In June 2010, in this magazine, I wrote a column about the future of fuels retailing after the liquidation of the thousands of retail branded assets and businesses sold off by major and regional oil companies to local jobbers. The content of the article was focused mainly on helping fuel marketers/distributors properly bid on and acquire assets at the right price. However, it also touched upon how to effectively transition the store operators/dealers that were to be “acquired” with the hard assets.
Now, nearly two years later, and as a footnote to this issue’s cover story, I offer some fresh perspective.
Since I started my company in 2008, I have worked on numerous acquisitions. As an “industry insider,” I have also had the benefit of hearing about and observing what transpires after the closing and after the honeymoon period expires and reality sets in.
What should be obvious here is that the relationship between the jobber and a store operator is very much like a marriage. And just like a marriage, the parties must work together if they are both to grow and prosper.
While jobbers and the operators of their stores are not “partners” in the true sense, they are absolutely reliant upon each other because they have mutual, connected business interests. As such, the relative financial well being of both is extremely important for a store chain to remain viable, especially in today’s strained economic climate. Dealers/commission agents/operators must have a healthy business model if the distributors who deliver fuel and otherwise service them are to maintain a healthy balance sheet. The converse is also true as in any symbiotic relationship, like a marriage. Each is reliant on the other for survival.
Keep a Healthy Relationship
In these circumstances, the advice I offer my clients is as follows:
1. Extend an olive branch: The way in which your company acts toward its operators is extremely telling about how the business relationship is going to work. Whether you have acquired assets recently or have had them under your stewardship for some time, the jobbers’ goal should be to display cooperation vs. being rigid or inflexible toward operator needs. Any appearance that their relatively new jobber/ supplier is intransigent will be met with resistance, which can lead to poor business relations and stagnant fuel volume. You should continuously look for ways to help them grow their business and maintain relative financial health.

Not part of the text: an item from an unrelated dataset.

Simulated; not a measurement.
{"formula": "ZrI4", "space_group": "C2/c", "property": "band gap under pressure", "method": {"name": "r²SCAN+rVV10, from cells of slightly less and more volume with the shape and atoms relaxed, at 0 K", "program": "dft", "known_error": "In our tests of r²SCAN on nine mostly stiff crystals without moments, the gap's dE/d ln V was on average 1.0 eV from the measured one and its dE/dP 7 meV per GPa, though a soft crystal's error per GPa can be many times that."}, "notes": ["Its molecules, chains or layers are only weakly bound to one another, so the modulus, and any slope per GPa, is rough.", "The slopes leave out spin–orbit coupling, which can change them.", "The remaining notes are on the crystal's structure and ground state.", "The gap of a halide in r²SCAN+rVV10 is typically 25 to 35% too narrow, by our tests.", "With spin–orbit coupling a gap in r²SCAN+rVV10 is usually too narrow, so it needn't be nearer the real one than the gap without."], "caution": "The crystal's structure or ground state is in some doubt; see the notes after the results.", "structure": {"cell": {"a": 11.826, "b": 11.837, "c": 12.982, "beta": 116.33}, "sites": [["Zr", "8f", 0.078, 0.1398, 0.1247], ["I", "8f", 0.0537, 0.3681, 0.1159], ["I", "8f", 0.0639, 0.117, 0.6207], ["I", "8f", 0.1754, 0.1172, 0.3705], ["I", "8f", 0.1882, 0.3756, 0.8652]], "relaxed_in": "r²SCAN+rVV10", "starting_structure": "a calculated one from the Materials Cloud three-dimensional crystals database, as copied in the data set Massive Atomic Diversity"}, "values": {"gap_slope_with_pressure_meV_per_GPa": -238, "gap_slope_with_log_volume_eV": 2.82, "least_direct_gap_slope_with_log_volume_eV": 2.82, "hydrostatic_bulk_modulus_GPa": 11.8}, "ground_state": {"method": "r²SCAN+rVV10", "program": "dft", "energy_above_hull_meV_per_atom": 0, "band_gap_eV": 2.02, "band_gap_with_spin_orbit_eV": 1.76, "magnetic_order": "none"}, "notes_on_the_results": {"notes": ["With 2% less and more volume (steps of 0.02 in ln V), and the shape and atoms relaxed, the pressure changes by +0.26 and −0.21 GPa, which is a bulk modulus of 11.8 GPa. Each 1% of volume changes a by 0.37%, b by 0.38% and c by 0.23%, and the angles too.", "The r²SCAN+rVV10 gap changes by −58 meV when squeezed and by +55 meV when stretched, so dE/d ln V is 2.82 eV and dE/dP is −238.5 meV per GPa.", "The gap stays direct, so the least direct gap has nearly the same slope.", "The remaining notes are on the crystal's structure and ground state.", "The ground state's band edges weren't searched for again with spin–orbit coupling, so its gap with that may be too wide."]}, "run_times": {"this_property": ["r²SCAN+rVV10 relaxation in a fixed cell, 9 runs (20 atoms, 75 k-points): from 33 s (5 steps) to 1.9 min (4 steps) on 16 vCPUs, summing to 11 min.", "r²SCAN+rVV10 single point with band energies, 3 runs (20 atoms, 12 k-points, bands at 26 k-points): 19 to 35 s each on 16 vCPUs, summing to 88 s.", "Together these used 3.3 vCPU-hours."]}}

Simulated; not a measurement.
{"material": "P3₁21 Se(10-10) on Fm-3m MgO(100)", "family": "junctions of semiconductors and insulators", "design": {"substrate": "MgO", "film": "Se", "fit": 1}, "method": "One abrupt interface between two stoichiometric slabs in vacuum, at 0 K, with the film strained to the substrate. Indices are on the axes of each space group's standard setting. Each crystal was relaxed beforehand in r²SCAN+rVV10 in VASP. The learned potential PET-MAD ranked its faces and endings, and with D3 chose the arrangement, and but for magnetic metals and some other magnets set the film's thinning and inner displacements and each slab's far face, which DFT holds as they are. r²SCAN+rVV10 in our DFT code (PAW, 480 eV, dipole correction) relaxed up to 6 Å on each side of the interface, and the same atoms of each slab alone, for up to three pairs of endings. The values are those of the pair with the highest work of separation less the cost of its two cuts, which is the potential's less what the bare slabs gain in DFT. Band edges are those of the unstrained bulk crystals in HSE06, plus any spin–orbit shift from r²SCAN in VASP, lined up by the atoms' potentials in each slab's middle, and followed to the interface along any field there.", "check_against_measurements": {"summary": "The valence offsets were compared with published measurements on 103 pairs, whatever face was measured, and the conduction offsets on 40, many of them derived from measured gaps. They were 0.91 and 0.93 eV off (root mean square). Half of the valence offsets were within 0.38 eV, but 19 missed by over 1 eV, and the worst by 3.9 eV. Sorted afterwards, those with a face that is said to be made neutral by a partly filled plane, or with a warning of a field, did no better than predicting no change, and those with a gap of over 6 eV were about 1.2 eV off. The work and the dipole are unchecked. About a fifth of the library was added after this comparison: most of its magnets, ordered alloys and semimetals, every crystal of over 24 atoms, and those with Pr, Nd or a noble gas.", "properties": {"valence offset": {"bar": "missed, with a mean error in a change of 0.92 eV, against a bar of 0.35 and 1.76 for predicting no change", "least_change_taken_as_resolved": "0.95 eV"}, "conduction offset": {"bar": "missed, with a mean error in a change of 0.70 eV, against a bar of 0.35 and 1.42 for predicting no change", "least_change_taken_as_resolved": "0.95 eV"}}}, "known_limit": "Our DFT code often warns that a k-mesh, which is shifted off Γ, lacks the crystal's symmetry. For 107 bulk crystals with that warning, the HSE06 gaps were within 0.1 eV of VASP's. Its effect on the slabs is untested.", "warnings": ["Nothing tests how far the two crystals would react in time, or whether this interface could be grown. Other faces, endings or oxygen contents can give very different values."], "substrate": {"formula": "MgO", "space_group": "Fm-3m", "lattice_lengths_A": [4.185, 4.185, 4.185], "face": "(100)", "cells_in_the_ending": 1, "outer_planes_before_relaxing": "MgO, MgO at 2.1 Å", "on_the_relaxed_bare_face": "each element's outermost atom lies at a depth of 0.0 Å for O and 0.0 Å for Mg", "hse06_gap_eV": 6.69, "r2scan_rvv10_gap_without_spin_orbit_coupling_eV": 5.78, "spin_orbit_coupling_included": false, "bare_ionisation_energy_eV": 6.3, "bare_electron_affinity_eV": -0.39}, "film": {"formula": "Se", "space_group": "P3_121", "lattice_lengths_A": [4.312, 4.312, 5.031], "face": "(10-10)", "cells_in_the_ending": 1, "outer_planes_before_relaxing": "Se, Se at 0.9 Å, Se at 1.7 Å", "note": "The lattice lengths are the unstrained crystal's, and the bare levels the strained film's.", "hse06_gap_eV": 1.57, "r2scan_rvv10_gap_without_spin_orbit_coupling_eV": 1.09, "spin_orbit_coupling_included": true, "bare_ionisation_energy_eV": 5.48, "bare_electron_affinity_eV": 3.91}, "fit": "4 cells of Se(10-10) on 10 of MgO(100), with [1-210] along [001], in 87.6 Å² and 252 atoms; the film is strained by +4.0% and −2.9% in the plane and −1.5% along its normal", "values": {"valence_offset_eV": 1.17, "conduction_offset_eV": -3.95, "work_of_separation_J_per_m2": 0.32, "shortest_distance_across_A": 3.0, "interface_dipole_eV": 0.36, "alignment": "straddling (type I), with the lower conduction edge in Se and the higher valence edge in Se"}, "standard_errors": {}, "definitions": {"valence_offset_eV": "The film's valence edge less the substrate's.", "conduction_offset_eV": "The film's conduction edge less the substrate's.", "work_of_separation_J_per_m2": "The energy to part the interface into two relaxed slabs, with the film still strained.", "shortest_distance_across_A": "The shortest distance between an atom of the substrate and one of the film.", "interface_dipole_eV": "How far joining raises the film's levels against the substrate's, from where a common vacuum level puts them."}, "search": ["the learned potential PET-MAD, with D3's dispersion, relaxed 32 placings, and has a work of separation of 0.59 J/m² for this one", "MgO ends, before relaxing and in one cell of its face, in MgO, MgO at 2.1 Å", "Se ends, before relaxing and in one cell of its face, in Se, Se at 0.9 Å, Se at 1.7 Å", "Se is chiral, and the search may have laid it in either hand"], "other_endings": [], "bonding": "shortest distance across 3.00 Å (Se–O, the film's atom first); contacts within 1.17 times their covalent radii and 0.7 Å of both atoms' shortest: Se–Mg 1.1 per nm² at 3.03 Å", "structure": {"cell_A": [[2.959, 2.959, 0.0], [-14.795, 14.795, 0.0], [0.0, 0.0, 53.76]], "symbols": "Mg O Mg O Mg O Mg O Mg O Mg O Mg O Mg O Mg O Mg O Mg O Mg O Mg O Mg O Mg O Mg O Mg O Mg O Mg O Mg O Mg O Mg O Mg O Mg O Mg O Mg O Mg O Mg O Mg O Mg O Mg O Mg O Mg O Mg O Mg O Mg O Mg O Mg O Mg O Mg O Mg O Mg O Mg O Mg O Mg O Mg O Mg O Mg O Mg O Mg O Mg O Mg O Mg O Mg O Mg O Mg O Mg O Mg O Mg O Mg O Mg O Mg O Mg O Mg O Mg O Mg O Mg O Mg O Mg O Mg O Mg O Mg O Mg O Mg O Mg O Mg O Mg O Mg O Mg O Mg O Mg O Mg O Mg O Mg O Mg O Mg O Mg O Mg O Mg O Mg O Se Se Se Se Se Se Se Se Se Se Se Se Se Se Se Se Se Se Se Se Se Se Se Se Se Se Se Se Se Se Se Se Se Se Se Se Se Se Se Se Se Se Se Se Se Se Se Se Se Se Se Se Se Se Se Se Se Se Se Se Se Se Se Se Se Se Se Se Se Se Se Se", "substrate_atoms": 180, "positions_from_the_learned_potential_A": [[-8.88, 14.8, 7.01], [-10.36, 13.32, 7.0], [-10.36, 13.32, 9.1], [-8.88, 14.79, 9.12], [-8.88, 14.8, 11.2], [-10.36, 13.32, 11.22], [-10.36, 13.32, 13.3], [-11.84, 14.8, 13.3], [-11.84, 11.84, 15.39], [-10.36, 13.32, 15.39], [-10.36, 13.32, 17.48], [-8.88, 11.84, 17.48], [-11.83, 11.84, 19.59], [-10.35, 13.32, 19.55], [-10.35, 13.33, 21.67], [-11.83, 11.85, 21.63], [-11.81, 11.84, 23.8], [-10.32, 13.34, 23.71], [-11.84, 14.8, 7.01], [-10.36, 16.27, 7.0], [-10.36, 16.27, 9.1], [-11.84, 14.79, 9.12], [-11.84, 14.8, 11.2], [-10.36, 16.27, 11.22], [-13.32, 13.32, 13.3], [-14.8, 14.8, 13.3], [-11.84, 14.8, 15.39], [-13.32, 13.32, 15.39], [-13.32, 13.32, 17.48], [-11.84, 11.84, 17.48], [-11.83, 14.8, 19.59], [-13.31, 13.32, 19.55], [-13.3, 13.33,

2. Offer meaningful marketing programs: The day you closed on your acquisition is the day you became the “face” of the brand in the eyes of your store operators. And while the oil companies substantially cut back on retail marketing programs over the years, there was a baseline of marketing support. Consider ways to develop value-added economic programs that can enhance the brand and generate volume. Suggestions could include fuel-quality messaging, promotional tie-ins with motor fuel if permitted in your state(s), and promoting creditcard or loyalty-program benefits.
3. Test the water with volume-based incentives: Back in the 1990s, it was common for oil companies to offer their retailers incentives for volume growth based on percentage year-over-year increases accompanied by cents-per-gallon rebates. These programs were relatively successful, and they allowed operators the opportunity to improve their overall bottom line. Because the U.S. retail volume outlook is generally flat, this may be one way to stimulate demand. This does not have to be a “back to gallon one” program, or even for all grades. Be creative. Also be sure to test-market and check for competitive reaction.
4. Consider offering a rent-to-buy program for operators: Retail operators prefer to own their property, and it may be advantageous for you to consider selling the property or establishing a rent-toown structure in certain cases. And with a long-term supply contract and less capital employed, this may make good business sense for both parties.
5. Maintain an open-door and “willing to listen” policy, and mean it: It costs you nothing and will go a long way toward building solid relations with operators.